Reviews

Into the Woods

Editorial Staff

Editorial Staff

| London's West End |

17 August 2010

Sondheim’s witty, sideways tribute to Grimm and Perrault might have been written to be presented here on a balmy August evening. Real trees sway gently in the breeze behind Soutra Gilmour’s ladders-and-stairs set with its hundreds of steps and dozens of platforms up to forest-top where Rapunzel lets down her golden tresses. As darkness gathers, nightmare and dream coalesce in James Lapine’s compilation fairytale, narrated by a small runaway boy equipped with a sleeping bag and his story-character toys.

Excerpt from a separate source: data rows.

Computed values

formula; symmetry; system; method; remark; result
tetragonal MgPd₁₄In; P4/mmm; neutral palladium vacancy defect (site 1 of 5), 32-site supercell, all Δμ = 0 relative to the elemental phases; GAM; doubtful: it includes the strain energy of another functional's geometry; formation energy 1.26 eV
(112̄0)-oriented rhombohedral Sr₂CuSi surface; R3m; 8.3 Å slab; r2SCAN+SOC; -; computed band gap 0.00 eV
(1 0 0)-oriented orthorhombic Co₃Si surface; Cmcm; 9.3 Å slab; DFT (r2SCAN); -; "density of states within about 0.2 eV of the Fermi level 0.769 states/eV per atom; spin polarisation near the Fermi level -41.04 %; largest spin moment on one atom 1.886 μB"
Cs3MgH5; I4/mcm; Bi substituting for Mg, 1 in 4; hybrid DFT (HSE06); -; "computed gap between filled and empty levels 1.437 eV; net spin moment of the cell 1 μB; largest spin moment on one atom 0.249 μB"
(1 0 1)-oriented tetragonal Sr₆Sb₃O₂ surface; I4/mmm; 9.7 Å slab; DFT (PBEsol); -; surface energy 0.56 J/m²
cubic MgIrCoAl; F4̄3m; -; DFT (r2SCAN); -; lattice constant a 5.945 Å
tetragonal ordered LaCd₀.₅Zn₀.₅AsO; P4̄m2; neutral arsenic-on-zinc antisite, supercell of 32 atoms; hybrid DFT (HSE06); -; "computed widest gap near the Fermi level 0.443 eV; net spin moment of the cell 1 μB; largest spin moment on one atom 0.317 μB"
rhombohedral Li₇TaO₆; R3; -; hybrid DFT (HSE06); -; "computed widest gap near the Fermi level 6.131 eV; computed gap between filled and empty levels 6.131 eV"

The mysterious wood, from The Wind in the Willows to A Midsummer Night’s Dream and As You Like It, is a life-changing place, the ideal setting for a rite of passage from childhood to the muddle of adult relationships. Lapine’s book intertwines the stories of Little Red Ridinghood, Cinderella, Rapunzel and Jack and the Beanstalk (and cameo appearances by the Three Little Pigs and Snow White) with that of a Baker and his Wife who are desperate for a child. A Witch who has put a spell on them promises to reverse it if they collect a milky-white cow, a cloak as red as blood, hair as yellow as corn and a golden slipper. She is herself the over-protective mother of Rapunzel, locked by enchantment into creaky limbs and fright-face. All is resolved by the interval, only to unravel again thereafter. If the book is too convoluted, losing the clean, brutal logic of the source stories, its overall themes are clear: cherish children but allow them space to discover life for themselves. And be careful what you wish for: happiness may have a dark side.

Director Timothy Sheader and Musical Director Gareth Valentine have conjured a magical production which mixes playfulness with irony and just enough sentiment to bring a tear or two in the finale, “Children Will Listen”. The ensemble numbers, especially “Into the Woods” and “Ever After”, suggest that this is a company having a woodland ball.

Beverly Rudd is a plump toughie in a red cloak who is nicely confused by the sexy post-Freudian Wolf played by Michael Xavier: “I Know Things Now” she warbles, both delighted and scared. Xavier is equally expressive as a dim, philandering Prince with a tendency to skip. Jenna Russell invests the Baker’s Wife with strength and maternal longing and sings like a dream, while Hannah Waddingham, fresh from her triumph in A Little Night Music, statuesque and commanding when revealed as glamorous after all, is simply stunning as the Witch. She can belt out a song when she needs to, but she can also be subtle and craftily funny.

The young Narrator was played on press night by Eddie Manning, taking the stage with nerveless conviction. His graphic miming of the entire story in the last minutes, explaining his absence to a worried father,  was a spectacle in itself. And the Giant – Judi Dench’s booming recorded voice matched with thunderous “footsteps” and an ingenious assemblage of what might have been bicycle wheels, lamps and umbrellas – is fabulous in every sense.

This is one of many celebrations of the composer’s 80th birthday. It does him proud.